Welcome to Family Dysfunction
Do you
remember sitting in “The Way Way Back” when third row backwards facing seats
were first installed in family station wagons? Nat Faxon and Jim Rash have
recreated the emotional and physical isolation of that terrible place as a
metaphor for the dilemma faced by awkward, teenaged Duncan (Liam James) as he
begins his fourteenth summer.
The movie
opens with Duncan trapped alone back there while his mother sleeps in the front
seat next to her new boyfriend (Steve Carell) who is peppering him with
humiliating questions. The distance between them is a monstrous mile.
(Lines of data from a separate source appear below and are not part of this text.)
Estimates, from a fitted model

Columns: ML-estimated enthalpy of formation from the elements [eV atom⁻¹]; ML-estimated thermal conductivity [W m⁻¹ K⁻¹]; ML-estimated Debye characteristic temperature [K]
SbHO2 is -1.2 2.35 245
Mn2O7Zn2 [Fd-3m] is -1.6 3.49 522
InAgS is -0.36 0.75 196
RbTlF4 is -2.3 1.36 192
IrO3 [Pm-3m] is -0.57 45.7 427
Y2N is -1.3 18.3 373
HgBr0.75Cl0.25 is -0.56 0.430 108
Sr3Nd2Se6 [Pa-3] is -2.2 1.29 227
pyrochlore Sm2Ge2O7 is -2.9 3.75 571
KCs2GdCl6 is -2.5 0.84 170
SrSb7 [P2_1/c] is -0.27 4.20 174
KCuS6 is -0.39 1.38 232
ordered K0.75Rb0.25AuI4 is -0.60 0.419 98.2
La2Sb0.1C2.849 is -0.39 2.48 331
PdPb3 [Pm-3m] is -0.17 18.1 130
IrSn3 is -0.30 9.1 252
RhP is -0.71 15.4 415
Sb2Te5 is -0.06 1.10 152
TiSeO4 is -2.1 1.81 364
Er2Co2O5 is -2.7 2.92 387
CuO4V is -1.7 3.64 393
Ho6Al21Co7 is -0.54 15.6 434
BaTmOF3 is -4.2 2.22 319
PtIn is -0.55 43.6 234
Y2MgH8 [P-3m1] is -0.52 4.64 567
FeBrO is -1.3 6.9 234
TiNi2Ge is -0.57 9.3 306
HfSn3 is -0.32 26.0 221
SnC is 0.49 161 465
LuFe10Mo2 is -0.03 9.2 398
Cs2CaCl4 is -2.6 0.96 177
GdZrOF5 is -4.1 1.90 355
Output of a DFT surrogate for possibly hypothetical materials:

- Ta3B4/GaN(000-1) interface: ML-r²SCAN with HSE06 band edges (remark: this method failed a lab check) Schottky barrier height for electrons 0.55 eV
- BeP8Te (P2_1/m): ML-r²SCAN+rVV10 formation enthalpy -0.06 eV atom⁻¹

Learned estimates of DFT results for possibly hypothetical materials:

We ran ML-r2SCAN on lutetium niobate (11-1) (C2/c) (from the bulk band edges) and found that its ionisation energy is 5.9 eV.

A fitted model's guesses for real and hypothetical materials (not calculations).

ML-r²SCAN with HSE06 band edges run on BaCa(CO3)2 (space group P21/m), interstitial Ca (remark: further charges may be stable) finished: trap level Et − Ev (+1/0) = 4.18 eV
ML-r²SCAN with HSE06 band edges run on Ge (space group P63/mmc), Ir on Ge's site (remark: further charges may be stable) finished: trap level Et − Ev (+1/0) = 0.02 eV
ML-DD-RSH-CAM run on Sc2LaN3 (space group P-3m1, no. 164), interstitial scandium (Sc_i) (remark: further charges may be stable) finished: trap level Et − Ev (+1/0) = 0.77 eV
ML-r²SCAN with HSE06 band edges run on AlNiNa2O4 (space group P2/m, no. 10), oxygen monovacancy (V_O) (remark: further charges may be stable) finished: trap level Et − Ev (+1/0) = 1.31 eV
ML-HSE06 run on Mo3MgSr2O12 (space group I4_1/a, no. 88), oxygen monovacancy (V_O) (remark: further charges may be stable) finished: trap level Et − Ev (+1/0) = 3.94 eV
ML-HSE06 run on TlFe7O12 (space group P-1, no. 2), chlorine replacing oxygen (Cl_O) (remark: further charges may be stable) finished: trap level Et − Ev (+1/0) = 2.61 eV
ML-HSE06 run on ordered Hg0.5Cd0.5Te (space group Pna2_1, no. 33), hydrogen at an interstitial site (H_i) (remark: further charges may be stable) finished: trap level Et − Ev (+1/0) = 0.83 eV
ML-r²SCAN with HSE06 band edges run on silicon disulfide (SiS2) (space group P2_1/c, no. 14), bromine replacing sulfur (Br_S) (remark: further charges may be stable) finished: trap level Et − Ev (+1/0) = 2.52 eV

Approximate values from a learned model for known or invented materials (not first-principles results)

ZrSiS contact to 1L-GaSe | ML-r2SCAN+rVV10 | Wad (unrelaxed): 0.3 J m⁻²
ZrSiTe contact to 1L-TiS3 | ML-r2SCAN+rVV10 | Wad (unrelaxed): 0.3 J m⁻²
monolayer HfS2 on CoSi2(110) | ML-r2SCAN+rVV10 | Wad (unrelaxed): 0.5 J m⁻²
Mo (111) contact to 1L-h-BN | ML-r2SCAN+rVV10 | Wad (unrelaxed): 0.5 J m⁻²
HfN (100) contact to 1L-α-In2Se3 (tetrahedral In down) | ML-r2SCAN+rVV10 | Wad (unrelaxed): 2.1 J m⁻²
Ir (111) contact to 1L-antimonene | ML-r2SCAN+rVV10 | Wad (unrelaxed): 1.9 J m⁻²
monolayer GeS on NiSi2(110) | ML-r2SCAN+rVV10 | Wad (unrelaxed): 0.6 J m⁻²
1T-TaSe2 contact to 1L-BiOBr | ML-r2SCAN+rVV10 | Wad (unrelaxed): 0.2 J m⁻²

(101̄1) Al1 B2 Mn1 Re4 surface (P6̄m2)
functional: ML-r2SCAN
surface energy γ: 2.78 J/m2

# ML estimates for possibly hypothetical materials

Calculations on In0.125Ga0.875As0.1875Sb0.8125/GaSb on In0.9375Al0.0625As0.4375Sb0.5625(001) with ML-HSE06+SOC (remark: this method failed a lab check) yield a conduction band offset ΔEc (positive if lower in the first layer) of 0.26 eV.
Calculations on Cs4CdSb2 (#166) with ML-r²SCAN+rVV10 yield an E_f of -0.57 eV per atom.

Q: What does ML-r2SCAN with HSE06 band edges give for substitutional P on the Mg site in TaMg₂N₃ (C2/m, #12) (in the growth that favours it most) (remark: further charges may be stable)?
A: The formation energy with Fermi level in mid gap is 0.81 eV.

Task: estimate the ML-r2SCAN+rVV10 with HSE06 band edges result for Mg vacancy in MgSiAs2 (I-42d) (in the growth that favours it most) (remark: further charges may be stable).
Answer: formation energy with Fermi level in mid gap 1.65 eV

Q: What does ML-r2SCAN with HSE06 band edges give for Er on Sr's site in Ba3Sr4Mg3O10 (I-42m) (in the growth that favours it most) (remark: further charges may be stable)?
A: The formation energy with Fermi level in mid gap is -0.49 eV.

Q: What does ML-r2SCAN with HSE06 band edges give for substitutional Sc on the Si site in Cd₄SiS₆ (Cc, #9) (in the growth that favours it most) (remark: further charges may be stable)?
A: The formation energy with Fermi level in mid gap is 1.24 eV.

Q: What does an ML model of the study of a defect (r2SCAN, against HSE06's band edges) give for Co on V's site in BaV8O21 (P-1) (remark: further charges may be stable)?
A: The defect's formation energy in mid-gap, under the growth that favours it is 2.50 eV.

Task: estimate the ML-r2SCAN with HSE06 band edges result for a La-site vacancy in La₂SrO₄ (Cmcm, #63) (in the growth that favours it most) (remark: further charges may be stable).
Answer: formation energy with Fermi level in mid gap 1.67 eV

Q: What does ML-r2SCAN with HSE06 band edges give for substitutional Br on the S site in Cu₄Sc₂Ge₃Se₃S₆ (Imm2, #44) (in the growth that favours it most) (remark: further charges may be stable)?
A: The formation energy with Fermi level in mid gap is 0.92 eV.

Q: What does ML-r2SCAN+rVV10 with HSE06 band edges give for substitutional Tm on the Ca site in TiCa₂Se₄ (Pnma, #62) (in the growth that favours it most) (remark: further charges may be stable)?
A: The formation energy with Fermi level in mid gap is 0.07 eV.

Q: What does an ML model of the study of a defect (r2SCAN, against HSE06's band edges) give for substitutional Br on the N site in ZnCaSrN₂ (I4mm, #107) (remark: further charges may be stable)?
A: The defect's formation energy in mid-gap, under the growth that favours it is 2.08 eV.

Task: estimate the ML-r2SCAN+rVV10 with HSE06 band edges result for substitutional N on the Se site in Zn₂OSe (Cm, #8) (in the growth that favours it most) (remark: further charges may be stable).
Answer: formation energy with Fermi level in mid gap 2.12 eV

Task: estimate the ML-r2SCAN with HSE06 band edges result for H in an interstitial position in HfGeBr₄Cl₂ (P1, #1) (in the growth that favours it most) (remark: further charges may be stable).
Answer: formation energy with Fermi level in mid gap 1.69 eV

Q: What does ML-r2SCAN with HSE06 band edges give for interstitial Te in Hg₇Be₇Te₁₄S (P1, #1) (in the growth that favours it most) (remark: further charges may be stable)?
A: The formation energy with Fermi level in mid gap is 1.87 eV.

Q: What does ML-r2SCAN+rVV10 with HSE06 band edges give for an In-on-Li antisite in In₂Li₂TeS₃ (C2, #5) (in the growth that favours it most) (remark: further charges may be stable)?
A: The formation energy with Fermi level in mid gap is 0.32 eV.

Task: estimate the ML-r2SCAN+rVV10 with HSE06 band edges result for substitutional Cl on the O site in CsOH·3H₂O (P2₁/c, #14) (in the growth that favours it most) (remark: further charges may be stable).
Answer: formation energy with Fermi level in mid gap 0.98 eV

Task: estimate the ML-r2SCAN+rVV10 with HSE06 band edges result for substitutional N on the Se site in Rb₄Th₂P₆Se₁₈ (P1̄, #2) (in the growth that favours it most) (remark: further charges may be stable).
Answer: formation energy with Fermi level in mid gap 1.36 eV

Task: estimate the ML-r2SCAN+rVV10 with HSE06 band edges result for H in an interstitial position in ScSiSe₃ (R3̄, #148) (in the growth that favours it most) (remark: further charges may be stable).
Answer: formation energy with Fermi level in mid gap 1.44 eV

Q: What does an ML model of the study of a defect (r2SCAN, against HSE06's band edges) give for Ru on Be's site in BeZnSi2As4 (I-4) (remark: further charges may be stable)?
A: The defect's formation energy in mid-gap, under the growth that favours it is 2.04 eV.

Q: What does ML-r2SCAN with HSE06 band edges give for substitutional Pt on the Sr site in ZnSrPF (P4/nmm, #129) (in the growth that favours it most) (remark: further charges may be stable)?
A: The formation energy with Fermi level in mid gap is 2.97 eV.

Task: estimate the ML-r2SCAN+rVV10 with HSE06 band edges result for substitutional Ti on the Al site in AlInAg₂Se₄ (I4̄, #82) (in the growth that favours it most) (remark: further charges may be stable).
Answer: formation energy with Fermi level in mid gap 0.70 eV

Q: What does ML-r2SCAN+rVV10 with HSE06 band edges give for Au on P's site in NaSbP2S6 (P21/c) (in the growth that favours it most) (remark: further charges may be stable)?
A: The formation energy with Fermi level in mid gap is 1.51 eV.

Q: What does ML-r2SCAN+rVV10 with HSE06 band edges give for Br vacancy in SnPO3Br (P21/c) (in the growth that favours it most) (remark: further charges may be stable)?
A: The formation energy with Fermi level in mid gap is 1.30 eV.

Task: estimate the ML-r2SCAN+rVV10 with HSE06 band edges result for substitutional Mn on the Ga site in AlGa₂Sb₃ (I4̄m2, #119) (in the growth that favours it most) (remark: further charges may be stable).
Answer: formation energy with Fermi level in mid gap 0.40 eV

Q: What does ML-r2SCAN with HSE06 band edges give for substitutional N on the O site in NbGaSr₂O₆ (I4/m, #87) (in the growth that favours it most) (remark: further charges may be stable)?
A: The formation energy with Fermi level in mid gap is 1.68 eV.

Task: estimate the ML-r2SCAN+rVV10 with HSE06 band edges result for substitutional Ta on the Cu site in Al₂CuAgTe₄ (I4̄, #82) (in the growth that favours it most) (remark: further charges may be stable).
Answer: formation energy with Fermi level in mid gap 3.23 eV

Task: estimate the ML-r2SCAN with HSE06 band edges result for a Zr-on-Ra antisite in ZrRaF₆ (Cmme, #67) (in the growth that favours it most) (remark: further charges may be stable).
Answer: formation energy with Fermi level in mid gap -2.47 eV

Task: estimate the ML model of the study of a defect (r2SCAN, against HSE06's band edges) result for Ag in an interstitial position in ZrSnBe₂As₄ (Pc, #7) (remark: further charges may be stable).
Answer: defect's formation energy in mid-gap, under the growth that favours it 1.52 eV

Q: What does ML-r2SCAN+rVV10 with HSE06 band edges give for substitutional In on the Hg site in HgBaSe₂ (Pmc2₁, #26) (in the growth that favours it most) (remark: further charges may be stable)?
A: The formation energy with Fermi level in mid gap is -0.13 eV.

Task: estimate the ML-r2SCAN with HSE06 band edges result for Cr on Zn's site in ZnWO4 (P2/c) (in the growth that favours it most) (remark: further charges may be stable).
Answer: formation energy with Fermi level in mid gap -0.98 eV

Q: What does ML-r2SCAN with HSE06 band edges give for substitutional Br on the S site in zinc thiogallate (I4̄, #82) (in the growth that favours it most) (remark: further charges may be stable)?
A: The formation energy with Fermi level in mid gap is 0.77 eV.

Task: estimate the ML-r2SCAN+rVV10 with HSE06 band edges result for a Sn-site vacancy in SnSr₂SbP (P2₁/m, #11) (in the growth that favours it most) (remark: further charges may be stable).
Answer: formation energy with Fermi level in mid gap 1.60 eV

Q: What does ML-r2SCAN with HSE06 band edges give for interstitial Sc in Pt₂Sc₂O₇ (Fd3̄m, #227) (in the growth that favours it most) (remark: further charges may be stable)?
A: The formation energy with Fermi level in mid gap is 6.12 eV.

Task: estimate the ML-r2SCAN with HSE06 band edges result for substitutional Mg on the La site in TaLaBa₂O₆ (P2₁/c, #14) (in the growth that favours it most) (remark: further charges may be stable).
Answer: formation energy with Fermi level in mid gap 0.15 eV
# Properties predicted by machine learning for real and hypothetical materials (not first-principles results)

Within ML-r2SCAN meta-GGA, a film of crystalline Ba<sub>3</sub>RuN<sub>4</sub> on a-ZrO<sub>2</sub>, with 4.5 interfacial O atoms per nm² (remark: a learned potential made the glass; this method failed a lab check) is found to have an eWF of 3.9 eV.

a film of crystalline Ta<sub>3</sub>Be on a-HfO<sub>2</sub> was studied in ML-r2SCAN meta-GGA (remark: a learned potential made the glass; this method failed a lab check), where its eWF equals 3.7 eV.

Within ML-r2SCAN meta-GGA, a film of Al<sub>3</sub>Pd on a-HfO<sub>2</sub>, with 7 interfacial O atoms per nm² (remark: a learned potential made the glass; this method failed a lab check) is found to have an eWF of 3.5 eV.

Within ML-r2SCAN meta-GGA, a film of crystalline Sr<sub>3</sub>V on a-Al<sub>2</sub>O<sub>3</sub>, with 4.5 interfacial O atoms per nm² (remark: a learned potential made the glass; this method failed a lab check) is found to have an eWF of 3.1 eV.

Within ML-r2SCAN meta-GGA, a film of Nb<sub>3</sub>Ba on a-HfO<sub>2</sub> (remark: a learned potential made the glass; this method failed a lab check) is found to have an eWF of 3.3 eV.

a film of W<sub>3</sub>Bi on a-SiO<sub>2</sub> was studied in ML-r2SCAN meta-GGA (remark: a learned potential made the glass; this method failed a lab check), where its eWF equals 4.1 eV.

Within ML-r2SCAN meta-GGA, a film of crystalline HfMoC<sub>2</sub> on a-HfO<sub>2</sub>, with 7 interfacial O atoms per nm² (remark: a learned potential made the glass; this method failed a lab check) is found to have an eWF of 4.1 eV.

Within ML-r2SCAN meta-GGA, a film of Ca<sub>3</sub>Hf on a-ZrO<sub>2</sub>, with 7 interfacial O atoms per nm² (remark: a learned potential made the glass; this method failed a lab check) is found to have an eWF of 3.5 eV.

a film of Ta<sub>3</sub>Sr on a-ZrO<sub>2</sub>, with 4.5 interfacial O atoms per nm² was studied in ML-r2SCAN meta-GGA (remark: a learned potential made the glass; this method failed a lab check), where its eWF equals 3.5 eV.

Within ML-r2SCAN meta-GGA, V3Mo on amorphous Al2O3 (remark: a learned potential made the glass; this method failed a lab check) is found to have an eWF of 3.9 eV.

a film of CaAu on a-ZrO<sub>2</sub> was studied in ML-r2SCAN meta-GGA (remark: a learned potential made the glass; this method failed a lab check), where its eWF equals 3.6 eV.

Within ML-r2SCAN meta-GGA, a film of Ag<sub>3</sub>Zn on a-HfO<sub>2</sub> (remark: a learned potential made the glass; this method failed a lab check) is found to have an eWF of 3.9 eV.

a film of Nb<sub>3</sub>Zr on a-HfO<sub>2</sub> was studied in ML-r2SCAN meta-GGA (remark: a learned potential made the glass; this method failed a lab check), where its eWF equals 3.6 eV.

a film of largely disordered WY on a-ZrO<sub>2</sub>, with 7 interfacial O atoms per nm² was studied in ML-r2SCAN meta-GGA (remark: a learned potential made the glass; this method failed a lab check), where its eWF equals 3.5 eV.

a film of VTi on a-HfO<sub>2</sub> was studied in ML-r2SCAN meta-GGA (remark: a learned potential made the glass; this method failed a lab check), where its eWF equals 3.6 eV.

Within ML-r2SCAN meta-GGA, a film of crystalline V<sub>3</sub>ScN<sub>4</sub> on a-ZrO<sub>2</sub>, with 7 interfacial O atoms per nm² (remark: a learned potential made the glass; this method failed a lab check) is found to have an eWF of 4.5 eV.

LaPt on amorphous HfO2 was studied in ML-r2SCAN meta-GGA (remark: a learned potential made the glass; this method failed a lab check), where its eWF equals 3.4 eV.

Within ML-r2SCAN meta-GGA, a film of largely disordered LaW on a-ZrO<sub>2</sub>, with 7 interfacial O atoms per nm² (remark: a learned potential made the glass; this method failed a lab check) is found to have an eWF of 3.4 eV.

Within ML-r2SCAN meta-GGA, Ru3Lu on amorphous SiO2 (remark: a learned potential made the glass; this method failed a lab check) is found to have an eWF of 3.7 eV.

a film of Al<sub>3</sub>W on a-HfO<sub>2</sub> was studied in ML-r2SCAN meta-GGA (remark: a learned potential made the glass; this method failed a lab check), where its eWF equals 3.5 eV.

Within ML-r2SCAN meta-GGA, a film of Si<sub>3</sub>Sc on a-SiO<sub>2</sub> (remark: a learned potential made the glass; this method failed a lab check) is found to have an eWF of 3.9 eV.

a film of Re<sub>3</sub>Ta on a-ZrO<sub>2</sub> was studied in ML-r2SCAN meta-GGA (remark: a learned potential made the glass; this method failed a lab check), where its eWF equals 4.1 eV.

Within ML-r2SCAN meta-GGA, a film of crystalline WAlN<sub>2</sub> on a-HfSiO<sub>4</sub>, with 2 interfacial O atoms per nm² (remark: a learned potential made the glass; this method failed a lab check) is found to have an eWF of 4.5 eV.

Within ML-r2SCAN meta-GGA, Sr on amorphous HfSiO4 (remark: a learned potential made the glass; this method failed a lab check) is found to have an eWF of 3.6 eV.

They are
heading to Trent’s beach house for a whole summer of testing. Can Duncan adjust
to the new man in his mother’s life? Can they become a family?
The director
delivers the worst of the movie first. By midpoint it would be surprising if we
weren’t in passionate revolt against Steve Carrell’s Trent who is a cold, dense
and unappealing zero. The next door neighbor who lives close enough to reach out
and touch Trent’s house is ever present and overbearing but because she is
played by Allison Janney, we keep hoping for the best. Add an awful couple who
keeps dropping by for loud, alcohol fueled evenings of too loud laughter and
dull witted conversation and the audience could be forgiven for leaving.
To avoid this
dysfunctional family disaster, Duncan rides his bike each day to the nearby
somewhat shabby Wizz Water Park where he has the unexpected good luck of running
into lazy manager Owen and Owen’s co-manager and soul mate Caitlin (a terrific
Maya Rudolph). Owen gives Duncan a staff shirt and a job, and the summer
changes. So does the movie. The odd movie begins to slip into our own emotions
as the boy – inch by slow inch – gains confidence from the friendships and new
responsibilities at the water park. The irrepressible Owen sees that the boy
simply needs encouragement to become himself.
Meanwhile,
back at the beach cottage the family melodrama continues in serial eruptions.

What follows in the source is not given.